Beginning with next year's NCAA women's basketball tournament, the top 16 teams will be placed in the bracket in their true ranking regardless of conference affiliation. In the past, the top four teams in a conference would be placed in different regions to protect them from playing each other until the Final Four.
For example, the tournament this past season had four SEC teams in the top eight overall seeds. Texas was third, South Carolina fourth, LSU fifth and Vanderbilt seventh.
LSU was dropped down to seventh and Vanderbilt eighth in the bracketing to avoid having them be in the same regions. Now if that happened going forward, the teams would remain where their seeds should have them.
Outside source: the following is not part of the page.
At the DFT-PBEsol level, the (110) surface plane of TaSi2C3 (space group Cmc21, No. 36) (film thickness 9.8 Å) shows a density of states within about 0.2 eV of the Fermi energy of 0.348 states/eV per atom. At the DFT-PBEsol level, Rb3KZnP2 (space group R3m) (remark: doubtful) shows a hole effective mass m_h* harmonically averaged over directions of 2.191 m_e. According to DFT-HSE06, a neutral Se vacancy (next to 4 Mo) in Mo6AgSe8 (space group R-3, No. 148) (30-site supercell, all Δμ = 0 relative to the elemental phases) (remark: doubtful: it includes the strain energy of another functional's geometry) has a defect formation energy of 2.2 eV. According to DFT-HSE06, the (110) surface plane of Hf2ZnIn (space group P4/mmm, No. 123) (film thickness 4.3 Å) has a work function of 3.7 eV. According to N12, Co at the C position in SiC2N4 (space group Pn-3m, No. 224) (1 in every 16 substituted) (remark: doubtful: it includes the strain energy of another functional's geometry) has a substitutional energy of 5.6 eV. At the r²SCAN+rVV10 level, the (11-20) surface plane of Ni2AuInSb (space group P3m1, No. 156) (film thickness 6.3 Å) shows a calculated E_gap of 0.0 eV. According to HISS, a (001)-oriented film of Y5AuTe4 (thickness ≈ 9 Å, indices referred to the ordered cell, Gd substituted for the outermost Y) has a net magnetization of 2.5 Bohr magnetons per atom. According to DFT-HSE06, C at the O position (next to 4 Ca) in calcium pyroniobate (Ca2Nb2O7) (space group Fd-3m, No. 227) (1 in every 28 substituted) (remark: doubtful) has a calculated maximum gap around the Fermi energy of 0.930 eV. In the lab, undoped Ca2Nb2O7 (phase not stated) shows a band gap of 4.3 eV (powder). According to DFT-HSE06, the (010) surface plane of cementite-type Cr3C (film thickness 13.2 Å) has a calculated E_gap of 0.0 eV. According to SevenNet-l3i5 (machine-learned potential), the (110) surface plane of Ti2NbRu3 (space group P4/mmm, No. 123) (film thickness 8.7 Å) has a surface energy per unit area of 1.8 J/m2. At the DFT-PBEsol level, sanguite (KCuCl3) (space group P21/c) (remark: not the ground state; doubtful) shows a net magnetization of 0.2 Bohr magnetons per atom. At the r²SCAN+D3(BJ) level, the (11-20) surface of RbHS (space group R3m) (15.5 Å film) shows a surface energy per unit area of 0.3 J/m2. At the DFT-PBEsol level, the (10-11) surface plane of Ba2SH2 (space group P-3m1, No. 164) (film thickness 10.2 Å) shows an electron affinity χ of 0.8 eV. According to DFT-r2SCAN, Sr2Bi2Cu2S4TeSe (space group Amm2, No. 38) has a ΔH_f of -1.0 eV/atom. At the PET-MAD-S 1.6+D3(BJ) (machine-learned potential) level, the (110) surface plane of CsClF (space group I4/mmm, No. 139) (film thickness 9.0 Å) shows a surface energy per unit area of 0.2 J/m2. At the DFT-PBEsol level, the (010) surface plane of Pt5NiGeSi2 (space group Amm2, No. 38) (film thickness 11.5 Å) shows a surface energy per unit area of 1.7 J/m2. At the MGGAC level, the (001) surface plane of Al2V2O7 (space group C2/c, No. 15) (film thickness 9.7 Å) shows an electron affinity χ of 5.2 eV. According to DFT-r2SCAN, a neutral C vacancy (site 1 of 3) in monoclinic V6C5 (space group C2/m, No. 12) (simulation box of 33 atoms) has a mean radial shift ⟨Δr⟩ of the defect's first neighbours (negative if inward) of 0.055 angstrom and a greatest distance moved by any host atom of 0.075 angstrom. According to DFT-PBEsol, Rh at the Ta position in WC-type tantalum nitride (1 in every 18 substituted) has a density of states within about 0.4 eV of the Fermi energy of 0.114 states/eV per atom. According to DFT-r2SCAN, a (001)-oriented film of RhPt2 (~12 Å thick, outermost Pt replaced by Ni) has a net magnetization of 0.8 Bohr magnetons per atom. According to DFT-HSE06, the (11-20) surface plane of LaAgPb (space group P63mc, No. 186) (film thickness 9.7 Å) (remark: doubtful: it includes the strain energy of another functional's geometry) has a surface energy per unit area of 1.0 J/m2. At the r²SCAN+SOC level, the (11-20) surface plane of Nb4B2SnGe (space group P-6m2, No. 187) (film thickness 8.2 Å) shows a work function of 3.9 eV. According to PET-OMat-S (machine-learned potential), Fe2PdMn5Co (space group Cm, No. 8) has a volume of 12 Å³ per atom. At the BEEF-vdW level, a neutral Ir vacancy (13-fold site) in Ti5MnIr6 (space group Immm, No. 71) (24-site supercell, all Δμ = 0 relative to the elemental phases) (remark: doubtful: it includes the strain energy of another functional's geometry) shows a defect formation energy of 2.2 eV. According to DFT-r2SCAN, a neutral N vacancy (site 1 of 2) in In3NP2 (space group Cm) (36-atom cell, from the pure elements) has a defect formation energy of 1.1 eV. According to PET-MAD-S 1.6 (machine-learned potential), Hf5Te4 (space group I4/m) has a ΔH_f of -0.7 eV/atom. At the PET-OMat-S (machine-learned potential) level, a neutral P-on-In antisite (site 2 of 2) in In3AlP2As2 (space group C2, No. 5) (32-site supercell, all Δμ = 0 relative to the elemental phases) shows a defect formation energy of 2.0 eV. According to DFT-r2SCAN, the (100) surface plane of ZnVO3 (space group Pnma, No. 62) (film thickness 5.1 Å) has a net magnetization of 0.2 Bohr magnetons per atom. At the MS-B86bl level, the (110) surface of MoNi2Al (space group P4/mmm) (3.8 Å film) shows a density of states within about 0.2 eV of the Fermi energy of 0.821 states/eV per atom. According to DFT-PBEsol, Mo at the Ta position (site 5 of 7) in Ta7WC4 (space group Pm, No. 6) (1 in every 14 substituted) has a substitutional energy of 0.8 eV. At the HSE12s level, the (100) surface plane of KH2N (space group P21212, No. 18) (film thickness 9.2 Å) shows a calculated E_gap of 3.2 eV. According to MACE-MPA-0 (machine-learned potential), IrNiRhAl4 (space group Amm2) has a volume of 15 Å³ per atom.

"We put a lot of time into establishing those top 16 teams in the order they go in," NCAA women's basketball committee chair Amanda Braun said in a phone interview. "You're splitting hairs to decide who has the edge, and some of that is undone by those principles.
To all of us, the work we did and the work those teams did justifies keeping them where they are in that group of 16." The men's selection committee will still separate out the top four seeds in each conference and put them in different regions. The change would potentially only really affect the SEC, ACC, Big Ten and Big 12 as those were the only conferences that had four or more teams in the NCAA field.
The women's tournament has started giving financial incentives -- units -- to teams for each round they advance in the tournament the past two seasons. Braun said that it wasn't brought up at all during the entire week of meetings that the committee had.
The change comes on the heels of the NCAA expanding its tournament field to 76 teams starting in 2027.